Last week, Sen. Joe Manchin (D-WV) finally stopped playing games
and said that he will not vote for a budget reconciliation bill
that contains the Clean Electricity Performance Program (CEPP).


You can read my interview with Sen. Tina Smith (D-MN) for more on
the CEPP and this post to understand why it is so centrally
important to serious climate policy. I won’t get into all those
arguments again. Suffice it to say, it’s a good policy and losing
it is bummer.


Insofar as Manchin has offered any reason for killing the CEPP,
it is an alleged concern over “using taxpayer dollars to pay
private companies to do things they’re already doing.”


But that is just incorrect.


Utilities are not “already doing” what the CEPP requires, i.e.,
increasing their share of clean energy 4 percentage points
year-on-year, every year. Only a tiny handful of the nation’s
thousands of utilities are on that trajectory.


The sector as a whole is slowly decarbonizing, but the whole
point of the policy is to accelerate the process to meet US
carbon targets.


Manchin knows that. It’s precisely what he’s trying to prevent.
He told CNN flat out, “I'm not going to sit back and let anyone
accelerate whatever the market's changes are doing.”


Why not? Well, he wants to keep fossil fuel power plants open,
which is incompatible with Biden’s publicly stated goal of 50 to
52 percent carbon reductions from 2005 levels by 2030.
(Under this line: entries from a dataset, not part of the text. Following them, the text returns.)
- clean CoSi₂(111) with the surface stacking sequence Si/Co/Si, surface Co atom (bonded to 7 Si, and to Mo of the adsorbate; 0.2 Å below the adsorbate-free surface's top heavy atom) beside reacted MoF6 (split into F4Mo (on Co and Si) and 2 × F (on Si)), surface coverage 0.91 nm⁻²: PBEsol ΔSCF on r²SCAN+rVV10 geometries (remark: its lab check passed, but had no case like this; its calibration, in a metal, may not carry over; other products may be lower) Co 2p3/2 XPS peak position on a Fermi-referenced binding-energy scale calibrated with one measured line 779.11 eV
- orthorhombic IrIn₂ (Fddd), r2SCAN-relaxed structure, a < b < c: r2SCAN resistivity–mean free path product for transport along a, constant-λ approximation 11.9 ×10⁻¹⁶ Ω m², ρ₀λ product along b (constant mean free path approximation) 15.9 ×10⁻¹⁶ Ω m², ρλ along the c axis at constant λ 15.4 ×10⁻¹⁶ Ω m², ρ×λ figure of merit (constant mean free path, from the isotropic average of the conductivity tensor) 14.2 ×10⁻¹⁶ Ω m²
- amorphous InZnO_x (In/Zn = 1/1), Zn atom (bonded to 4 O; 2.80 Å from the defect) at interstitial H (charge -1; as a hydroxyl; nearest metals Zn at 2.5 Å, In at 2.6 Å, In at 2.7 Å, Zn at 2.8 Å and In at 2.8 Å): r2SCAN (remark: such values missed their lab check; a learned potential made the glass; it may ionize in a larger cell; metals trap two of the electrons, and in HSE06 such forms are almost never as stable as charge +1; includes a lasting rearrangement of the glass) C_Q (e²qQ/h) of ⁶⁷Zn 30.7 MHz, asymmetry parameter of the nuclear quadrupole interaction 0.24
- B-Ta₂O₅ (C2/c), As at the Ta position: r²SCAN with HSE06 band edges (remark: the host's gap is unsure; the carriers probably lie mostly on the host's atoms) transition level (2−/0) above E_v 3.03 eV, transition level (2−/0) below E_c 1.71 eV
- gas-phase reaction [SnI4]2 → 2 SnI4: PBE0-D3(BJ) (remark: the dimer is a loose pair) enthalpy of dissociation at 298 K 24.0 kJ mol⁻¹, molar reaction entropy Δ_rS_m at 298 K and 1 bar 152 J/(mol K)
- CuAl (C2/m), Al on Cu's site, site of multiplicity 2 and symmetry 2/m, cell with β = 125°: r²SCAN + dilute-defect thermodynamics with r²SCAN vibrations (remark: not checked against measurements) log10 c_eq (per lattice site) at 400 °C, stoichiometric composition -4.1, log₁₀ of the thermal-equilibrium defect concentration per lattice site at 400 °C for an 0.2 at.% Al excess -2.9, log₁₀ of the thermal-equilibrium defect concentration per lattice site at 400 °C for an 0.2 at.% Cu excess -5.2
- A-La₂O₃, Zn at the La position, total magnetization (μB): 0 for q = -1, 1 for q = -2: HISS (remark: one charge is never the lowest (negative U)) ΔQ (-1/-2) 6.48 amu^½ Å, maximum atomic displacement between charge states -1 and -2 0.69 Å
- half-Heusler MgNiBi (F-43m): r2SCAN unit cell dimension a 6.2001 Å [measured: a = 6.166 Å (cubic fluorite-like)]
- the gas-phase reaction Si(CH3)3(OCH3) + SiH3NHSiH3 → Si(CH3)3(N(SiH3)2) + CH3OH, second reactant: a molecular model of an imide bridge; surface modeled: silicon nitride: PW6B95-D3(BJ)//ωB97X-D3(BJ) (remark: not checked against measurements) singlet TS enthalpy relative to isolated reactants (T = 298 K) 153.4 kJ mol⁻¹
- reaction Si(CH3)2(N(C(CH3)(NCH3))(CH3))* → Si(CH3)(N(C(CH3)(NCH3))(CH3))* + CH3* on Ni(111): harmonic transition-state theory on optB88-vdW//rev-vdW-DF2 (remark: the same calculation in rev-vdW-DF2 missed its lab check on barriers) log10(k_f/s⁻¹) at 200 °C 4.3, log10(k_f/s⁻¹) at 300 °C 5.8, log10(k_f/s⁻¹) at 400 °C 6.8, 300 °C reverse rate constant per site at unit coverages, log10(k/s⁻¹) 6.1
- 4H-SiC, vacancy–Si defect pair (V_{C}–Si_{C}), 4H polytype, charge +1, spin 1/2, on the quasi-cubic site of C and the quasi-cubic site of C, about C1 symmetry, nucleus: Si with 2 C at 1.89 Å and 2 Si at 2.20 to 2.56 Å, 3.2 Å from the atom with the most spin: PBEsol on HSE06 geometries ∫(ρ↑ − ρ↓) dV over the atom's Voronoi cell 0.106 electrons
- gas-phase reaction [Ga(OH)3]2 → 2 Ga(OH)3: PBE0-D3(BJ) (remark: not checked against measurements) enthalpy of dissociation at 298 K 173.2 kJ mol⁻¹, molar reaction entropy Δ_rS_m at 298 K and 1 bar 158 J/(mol K)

Computed values

When the gas-phase dissociative electron attachment e⁻ + MnCpF → MnCp + F⁻ is calculated with B2GP-PLYP-D3(BJ)//ωB97X-D3(BJ) (remark: not checked against measurements), the 0 K thermochemical limit for the reaction is 2.09 eV.
We ran B2GP-PLYP-D3(BJ)//ωB97X-D3(BJ) on dissociative electron attachment to gas-phase OsI₄ yielding I⁻ and OsI₃ (remark: not checked against measurements) and found that its 0 K thermochemical limit for the reaction is -0.27 eV.
When the gas-phase dissociative electron attachment e⁻ + MoCpMe(CO)3 → MoMe(CO)3 + Cp⁻ is calculated with r2SCAN-D4//ωB97X-D3(BJ) (remark: not checked against measurements), the 0 K thermochemical limit for the reaction is 2.10 eV.
We ran r2SCAN-D4//ωB97X-D3(BJ) on the gas-phase ion-pair formation e⁻ + Nb(NtBu)Br2 → Nb(NtBu)Br⁺ + Br⁻ + e⁻ (remark: not checked against measurements) and found that its 0 K thermochemical limit for the reaction is 7.76 eV.
We ran ωB97M-V//ωB97X-D3(BJ) on the gas-phase dissociative electron attachment e⁻ + 2-C5F8 → CF3CCCF2⁻ + CF3 (parent molecule: octafluoro-2-pentyne) (remark: not checked against measurements) and found that its 0 K thermochemical limit for the reaction is 1.37 eV.
We ran B2GP-PLYP-D3(BJ)//ωB97X-D3(BJ) on the gas-phase dissociative ionization e⁻ + Mg(NH2)2 → Mg(NH2)⁺ + NH2 + 2 e⁻ (remark: not checked against measurements) and found that its 0 K thermochemical limit for the reaction is 10.67 eV.
We ran PBE0-D3(BJ)//ωB97X-D3(BJ) on the gas-phase dissociative ionization e⁻ + GeMe3(acac) → GeMe2(acac) + CH3⁺ + 2 e⁻ (acac: acetylacetonato) (remark: not checked against measurements) and found that its 0 K thermochemical limit for the reaction is 12.31 eV.
When ion-pair production in the gas phase (e + SiCl<sub>3</sub>(NCO) → SiCl<sub>3</sub>⁺ + NCO⁻ + e) is calculated with B2GP-PLYP-D3(BJ)//ωB97X-D3(BJ) (remark: not checked against measurements), the 0 K thermochemical limit for the reaction is 9.40 eV.
We ran r2SCAN-D4//ωB97X-D3(BJ) on gas-phase dissociative attachment (e + CF<sub>3</sub>CH<sub>2</sub>OCF<sub>2</sub>CHF<sub>2</sub> → CHF<sub>2</sub> + CF<sub>3</sub>CH<sub>2</sub>OCF<sub>2</sub>⁻) (parent molecule: 1,1,2,2-tetrafluoroethyl 2,2,2-trifluoroethyl ether) (remark: not checked against measurements) and found that its 0 K thermochemical limit for the reaction is 2.12 eV.
We ran PBE0-D3(BJ)//ωB97X-D3(BJ) on the gas-phase dissociative electron attachment e⁻ + SeH(tBu) → SeH⁻ + tBu (remark: not checked against measurements) and found that its 0 K thermochemical limit for the reaction is 0.33 eV.
We ran r2SCAN-D4//ωB97X-D3(BJ) on dissociative ionization of gas-phase MoO<sub>2</sub>Br by electron impact to give MoO<sub>2</sub>⁺ + Br + 2e⁻ (remark: not checked against measurements) and found that its 0 K thermochemical limit for the reaction is 12.68 eV.
When the gas-phase dissociative electron attachment e⁻ + HfMe(NMe2) → HfMe + NMe2⁻ is calculated with CCSD(T)//ωB97X-D3(BJ) (remark: not checked against measurements; the spin-orbit correction may lower a closed shell slightly too much), the 0 K thermochemical limit for the reaction is 3.59 eV.
We ran CCSD(T)//ωB97X-D3(BJ) on gas-phase dissociative attachment (e + Sc(NH<sub>2</sub>)<sub>3</sub> → NH<sub>2</sub> + Sc(NH<sub>2</sub>)<sub>2</sub>⁻) (remark: not checked against measurements) and found that its 0 K thermochemical limit for the reaction is 3.62 eV.
When gas-phase negative ion formation via e⁻ + SbH<sub>2</sub>Cl → SbHCl⁻ + H is calculated with ωB97M-V//ωB97X-D3(BJ) (remark: not checked against measurements), the 0 K thermochemical limit for the reaction is 1.03 eV.
We ran CCSD(T)//ωB97X-D3(BJ) on the gas-phase ion-pair formation e⁻ + Ru(CO)(CNMe) → Ru(CO)⁺ + CNMe⁻ (as loosely held pieces) + e⁻ (CNMe: methyl isocyanide) (remark: not checked against measurements; some of this molecule's thresholds have a large triples correction; a ground state's spin is unsure) and found that its 0 K thermochemical limit for the reaction is 9.67 eV.
When the CClI + F⁺ + 2e⁻ channel in the electron ionization of gas-phase CFClI is calculated with PBE0-D3(BJ)//ωB97X-D3(BJ) (remark: not checked against measurements), the 0 K thermochemical limit for the reaction is 21.84 eV.
When the gas-phase dissociative ionization e⁻ + MoCl4(OtBu) → MoCl3(OtBu)⁺ + Cl + 2 e⁻ is calculated with B2GP-PLYP-D3(BJ)//ωB97X-D3(BJ) (remark: not checked against measurements), the 0 K thermochemical limit for the reaction is 10.09 eV.
We ran r2SCAN-D4//ωB97X-D3(BJ) on gas-phase negative ion formation via e⁻ + TiOI → TiO⁻ + I (remark: not checked against measurements) and found that its 0 K thermochemical limit for the reaction is 2.28 eV.
We ran CCSD(T)//ωB97X-D3(BJ) on the CF<sub>3</sub>CFBr + F⁺ + 2e⁻ channel in the electron ionization of gas-phase C<sub>2</sub>F<sub>5</sub>Br (parent molecule: bromopentafluoroethane) and found that its 0 K thermochemical limit for the reaction is 22.26 eV.
When the electron-induced heterolytic dissociation GaCl(OH<sub>2</sub>) → GaCl⁻ + H<sub>2</sub>O⁺ in the gas phase is calculated with CCSD(T)//ωB97X-D3(BJ) (remark: not checked against measurements), the 0 K thermochemical limit for the reaction is 12.62 eV.
When the gas-phase ion-pair formation e⁻ + Al(acac) → Al⁺ + acac⁻ + e⁻ (acac: acetylacetonato) is calculated with PBE0-D3(BJ)//ωB97X-D3(BJ) (remark: not checked against measurements), the 0 K thermochemical limit for the reaction is 8.45 eV.
When the gas-phase dissociative electron attachment e⁻ + AlMe3(C2H4) → AlMe2(C2H4) + CH3⁻ is calculated with B2GP-PLYP-D3(BJ)//ωB97X-D3(BJ) (remark: not checked against measurements), the 0 K thermochemical limit for the reaction is 2.69 eV.
When the gas-phase dissociative ionization e⁻ + Nb(NMe2) → Nb + NMe2⁺ + 2 e⁻ is calculated with ωB97M-V//ωB97X-D3(BJ) (remark: not checked against measurements; a ground state's spin is unsure; the ion is taken intact, though it has a lower isomer), the 0 K thermochemical limit for the reaction is 12.17 eV.
We ran B2GP-PLYP-D3(BJ)//ωB97X-D3(BJ) on the gas-phase dissociative electron attachment e⁻ + SiMe(NEt2) → Si(NEt2)⁻ + CH3 (remark: not checked against measurements; a ground state's spin is unsure) and found that its 0 K thermochemical limit for the reaction is 2.91 eV.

Simulation summary

Calculations on triclinic Na7ZnAlSi3O12 (space group P1) with r2SCAN yield a density of 2.91 g/cc, an energy above the lowest-energy combination of other phases of 49 meV atom⁻¹ and a cohesive energy of 5.01 eV/atom.
Calculations on W18C18H (space group P-6m2) (no spin) with r2SCAN yield a density of 15.52 g/cc, a cohesive energy of 7.80 eV/atom and a DOS at E_F of 0.092 per eV per atom.
Calculations on rhombohedral AlRhO3 (space group R-3) with r2SCAN yield a density of 6.14 g/cc, an energy above the lowest-energy combination of other phases of 103 meV atom⁻¹ and a cohesive energy of 5.53 eV/atom.
Calculations on Zr3Tl2B4 (space group P-3m1) with r2SCAN yield a density of 8.97 g/cc, an energy above the lowest-energy combination of other phases of 86 meV atom⁻¹, a cohesive energy of 5.78 eV/atom and a DOS at E_F of 0.42 per eV per atom.
Calculations on rhombohedral CsNi3Ge2Si2 (space group R-3m) (no spin) with r2SCAN+rVV10 yield a density of 5.69 g/cc, a cohesive energy of 4.43 eV/atom and a DOS at E_F of 0.328 per eV per atom.
With rev-vdW-DF2, we obtain for SrH2S4 (space group P21/c) a density of 2.66 g/cc.
With r2SCAN, we obtain for orthorhombic CaRhAl (space group Pnma) a density of 4.87 g/cc, an energy above the lowest-energy combination of other phases of 73 meV atom⁻¹, a cohesive energy of 4.41 eV/atom and a DOS at E_F of 0.48 per eV per atom.
Calculations on triclinic Li18Cd11Sn10S38 (space group P1) with r2SCAN yield a density of 3.46 g/cc, an energy above the lowest-energy combination of other phases of 26 meV atom⁻¹ and a cohesive energy of 3.37 eV/atom.
With r2SCAN+rVV10, we obtain for monoclinic Ag2Nb3O7F3 (space group Cc) a density of 5.48 g/cc, an energy above the lowest-energy combination of other phases of 16 meV atom⁻¹ and a cohesive energy of 5.79 eV/atom.
Calculations on monoclinic Mg2RuCl6 (space group C2/m) with r2SCAN+rVV10 yield a density of 3.15 g/cc and a cohesive energy of 3.69 eV/atom.
Calculations on orthorhombic SrNiCu4 (space group Cmmm) with r2SCAN yield a density of 7.28 g/cc, a cohesive energy of 3.73 eV/atom and a DOS at E_F of 0.328 per eV per atom.
Calculations on monoclinic Ba2Cu2O3 (space group C2/m) with r2SCAN yield a density of 5.05 g/cc, an energy above the lowest-energy combination of other phases of 41 meV atom⁻¹ and a cohesive energy of 4.75 eV/atom.
With r2SCAN, we obtain for orthorhombic LiAlC (space group Fddd) a density of 2.46 g/cc, an energy above the lowest-energy combination of other phases of 46 meV atom⁻¹ and a cohesive energy of 4.45 eV/atom.
Calculations on cubic Rb2Ba2Te3 (space group I213) with r2SCAN+rVV10 yield a density of 4.76 g/cc, an energy above the lowest-energy combination of other phases of 38 meV atom⁻¹ and a cohesive energy of 3.63 eV/atom.
Calculations on monoclinic GaSi3C3N (space group Cm) with r2SCAN yield a density of 4.04 g/cc and a cohesive energy of 5.92 eV/atom.
Calculations on rhombohedral Ca3Ni2 (space group R-3) with r2SCAN yield a density of 3.21 g/cc, a cohesive energy of 3.13 eV/atom and a DOS at E_F of 0.47 per eV per atom.
With r2SCAN+rVV10, we obtain for monoclinic Tl2LaP2S7 (space group C2/m) a density of 4.59 g/cc, an energy above the lowest-energy combination of other phases of -1 meV atom⁻¹ and a cohesive energy of 4.06 eV/atom.
Calculations on tetragonal Ni5B3 (space group I4/mcm) with r2SCAN yield a density of 8.02 g/cc, an energy above the lowest-energy combination of other phases of 38 meV atom⁻¹, a cohesive energy of 5.48 eV/atom and a DOS at E_F of 0.45 per eV per atom.
With r2SCAN+rVV10, we obtain for tetragonal NaCu2SbSe4 (space group I-42m) a density of 4.92 g/cc, an energy above the lowest-energy combination of other phases of 80 meV atom⁻¹ and a cohesive energy of 3.26 eV/atom.
Calculations on Y6CdTcSi8O28 (space group P1) with r2SCAN yield a density of 4.26 g/cc, an energy above the lowest-energy combination of other phases of 40 meV atom⁻¹ and a cohesive energy of 6.56 eV/atom.
Calculations on tetragonal NaFe6Co8Sb2 (space group P4/mmm) with r2SCAN yield a density of 7.37 g/cc, an energy above the lowest-energy combination of other phases of 77 meV atom⁻¹, a cohesive energy of 4.38 eV/atom and a DOS at E_F of 0.27 per eV per atom.
Calculations on triclinic Zn23N16 (space group P1) with r2SCAN yield a density of 6.32 g/cc, a cohesive energy of 2.80 eV/atom and a DOS at E_F of 0.265 per eV per atom.
With r2SCAN+rVV10, we obtain for RbZnAlF6 (space group Imma) a density of 3.91 g/cc, an energy above the lowest-energy combination of other phases of 13 meV atom⁻¹ and a cohesive energy of 4.61 eV/atom.
With r2SCAN+U+rVV10, we obtain for rhombohedral NiV2F12 (space group R-3) a density of 3.65 g/cc and an energy above the lowest-energy combination of other phases of -20 meV atom⁻¹.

DFT results

Within r2SCAN with HSE06 band edges, TaNi2Ga deposited on SiGe(110) (remark: this method failed its lab check) is found to have an electron barrier of 0.64 eV and a hole barrier of 0.40 eV.

TiAl deposited on O-terminated diamond(111) was studied in r2SCAN with HSE06 band edges (remark: this method failed its lab check), where its electron barrier equals 3.34 eV and its hole barrier equals 1.96 eV.

an YMg(110) [Pm-3m] contact to SiO2(10-10) [P3221] was studied in r2SCAN+rVV10 with HSE06 band edges (remark: this method failed a lab check: a barrier's change between two metals on one substrate), where its electron barrier equals 2.50 eV and its hole barrier equals 5.37 eV.

BaSi6 deposited on 4H-SiC(0001) was studied in r2SCAN with HSE06 band edges (remark: this method failed its lab check), where its electron barrier equals 1.32 eV and its hole barrier equals 1.81 eV.

Measurements on Ru on Si find a Schottky barrier for electrons of 0.76 eV (300 K, n-type). a Ru(10-10) [P63/mmc] contact to Si(100) [Fd-3m] was studied in r2SCAN+rVV10 with HSE06 band edges (remark: this method failed a lab check: a barrier's change between two metals on one substrate), where its electron barrier equals 0.54 eV and its hole barrier equals 0.57 eV.

Within r2SCAN+rVV10 with HSE06 band edges, a NbB(010) [Cmcm] contact to YOF(0001) [R-3m] (remark: this method failed a lab check: a barrier's change between two metals on one substrate) is found to have an electron barrier of 1.62 eV and a hole barrier of 5.04 eV.

the 4H-SiC–Al0.5Si0.5O1.27N0.32 interface was studied in r2SCAN with hybrid band edges (remark: a learned potential made the glass; this method failed a lab check: barrier for electrons), where its electron barrier equals 1.695 eV.

Within r2SCAN with HSE06 band edges, Zr deposited on β-Ga2O3(010) (remark: this method failed its lab check) is found to have an electron barrier of 0.20 eV and a hole barrier of 3.99 eV.

Within r2SCAN with HSE06 band edges, WN on ZnO(10-10) (remark: this method failed its lab check) is found to have an electron barrier of 0.13 eV and a hole barrier of 2.36 eV.

Er on CdTe(110) was studied in r2SCAN with HSE06 band edges (remark: this method failed a lab check: a barrier's change between two contacts on one III–V crystal; this method failed a lab check: a barrier's change between two nitrides or other such compounds on Si or Ge; 4f levels left out), where its electron barrier equals -0.13 eV and its hole barrier equals 1.38 eV.

LaTe deposited on 6H-SiC(0001) was studied in r2SCAN with HSE06 band edges (remark: this method failed its lab check), where its electron barrier equals 1.05 eV and its hole barrier equals 1.86 eV.

Within r2SCAN with HSE06 band edges, ErAu2 deposited on Si(110) (remark: this method failed its lab check; 4f levels left out) is found to have an electron barrier of 0.51 eV and a hole barrier of 0.61 eV.

Pt(001) bonded to Y2Si2O7(110) was studied in r2SCAN+rVV10 with HSE06 band edges, where its electron barrier equals 3.21 eV.

Within r2SCAN+rVV10 with HSE06 band edges, an YbIn(110) [Pm-3m] contact to Mg2Ge(110) [Fm-3m] (remark: this method failed a lab check: a barrier's change between two metals on one substrate) is found to have an electron barrier of -0.03 eV and a hole barrier of 0.45 eV.

Within r2SCAN with hybrid band edges, amorphous Hf2Ta2O9 on 4H-SiC (remark: a learned potential made the glass; this method failed a lab check: barrier for electrons) is found to have an electron barrier of 0.532 eV.

a ZrNi3(10-10) [P63/mmc] contact to ZrSe2(0001) [P-3m1] was studied in r2SCAN+rVV10 with HSE06 band edges (remark: this method failed a lab check: a barrier's change between two metals on one substrate), where its electron barrier equals 0.14 eV and its hole barrier equals 0.70 eV.

Within r2SCAN with HSE06 band edges, TiTe on 4H-SiC(0001) (remark: this method failed its lab check) is found to have an electron barrier of 0.97 eV and a hole barrier of 2.17 eV.

a V2C(010) [Pbcn] contact to ZnO(10-10) [P63mc] was studied in r2SCAN+rVV10 with HSE06 band edges (remark: this method failed a lab check: a barrier's change between two metals on one substrate), where its electron barrier equals -0.19 eV and its hole barrier equals 2.71 eV.

YPd3 deposited on Ge(111) was studied in r2SCAN with HSE06 band edges (remark: this method failed its lab check), where its electron barrier equals 0.52 eV and its hole barrier equals 0.13 eV.

Within r2SCAN+rVV10 with HSE06 band edges, Zr(0001) bonded to HfSiO4(100) is found to have an electron barrier of 2.23 eV.

Within DFT-r2SCAN, (212)-oriented NiSi contact on (001)-oriented silicon, with boron substituted for silicon at the interface (1.69×10¹⁴ per cm²) (remark: the Fermi level reaches a band edge; an idealized interface; this method failed its lab check) is found to have an electron barrier of 0.74 eV and a hole barrier of 0.04 eV.

Within r2SCAN+rVV10 with HSE06 band edges, a RhTe(10-10) [P63/mmc] contact to MgSiAs2(101) [I-42d] (remark: this method failed a lab check: a barrier's change between two metals on one substrate) is found to have an electron barrier of 0.79 eV and a hole barrier of 0.97 eV.

Au(111) bonded to Sr-ended SrSnO3(010) was studied in r2SCAN+rVV10 with HSE06 band edges, where its electron barrier equals 1.68 eV.

Within DFT-HSE06, In_Si substitutional impurity at the CoSi(001)∥Si(001) interface (1.35×10¹⁴ per cm²) (remark: an idealized interface; the same calculation in r2SCAN failed its lab check) is found to have an electron barrier of 0.96 eV and a hole barrier of 0.19 eV.

Within r2SCAN+rVV10 with HSE06 band edges, a Ni3C(10-14) [R-3c] contact to InBr(010) [Cmcm] (remark: this method failed a lab check: a barrier's change between two metals on one substrate) is found to have an electron barrier of 0.68 eV and a hole barrier of 0.62 eV.

P63/mmc Hf(10-11) on Pnnm RuSb2(010) was studied in r2SCAN+rVV10 with HSE06 band edges (remark: this method failed a lab check: a barrier's change between two metals on one substrate), where its electron barrier equals -0.11 eV and its hole barrier equals 0.63 eV.

Within r2SCAN with HSE06 band edges, BaSi deposited on Si(110), with La segregated at the interface (remark: this method failed its lab check) is found to have an electron barrier of 0.51 eV and a hole barrier of 0.61 eV.

Within r2SCAN with HSE06 band edges, Ni4B3 deposited on SiGe(100) (remark: this method failed its lab check) is found to have an electron barrier of 0.72 eV and a hole barrier of 0.32 eV.

a TiC(100) [Fm-3m] contact to Sr2In2O5(100) [Ima2] was studied in r2SCAN+rVV10 with HSE06 band edges (remark: this method failed a lab check: a barrier's change between two metals on one substrate), where its electron barrier equals 1.78 eV and its hole barrier equals 0.52 eV.

Within r2SCAN+rVV10 with HSE06 band edges, a PrMg(100) [Pm-3m] contact to RbBr(100) [Fm-3m] (remark: this method failed a lab check: a barrier's change between two metals on one substrate; 4f levels left out) is found to have an electron barrier of 0.30 eV and a hole barrier of 5.06 eV.

Within r2SCAN+rVV10 with HSE06 band edges, TiAl(101) bonded to ScN(001) is found to have an electron barrier of -0.50 eV.

Within r2SCAN with HSE06 band edges, Ta2AlC deposited on ZnO(10-10) (remark: this method failed its lab check) is found to have an electron barrier of -0.29 eV and a hole barrier of 2.79 eV.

Manchin is standing up for local fossil fuel interests (including
his own) against the president, 49 of his colleagues in the
Democratic caucus, a majority of legislators in the House, a
majority of voters, and even a majority of West Virginia voters.


He also wants to slash the child tax credit. He’s just a jerk. It
is what it is.


At this point, it’s unclear what will and won’t survive into the
final Build Back Better Act (or whether there will be a final
bill at all). Reports are that staffers are scrambling to find
ways to make up the lost emission reductions through other
policies.


The question is, how big of a hole are they trying to fill? How
big a hit is it to lose the CEPP?


A few analyses released in the past week are helpful in getting
our heads around this.


Energy Innovation says the loss of CEPP could cost the bill up to
35% of its emission reductions


The first is from research firm Energy Innovation, which uses its
Energy Policy Simulator to determine how much emissions would be
reduced by the policies in the House Democrats’ version of the
Build Back Better Act and the bipartisan infrastructure bill that
was passed by the Senate over the summer.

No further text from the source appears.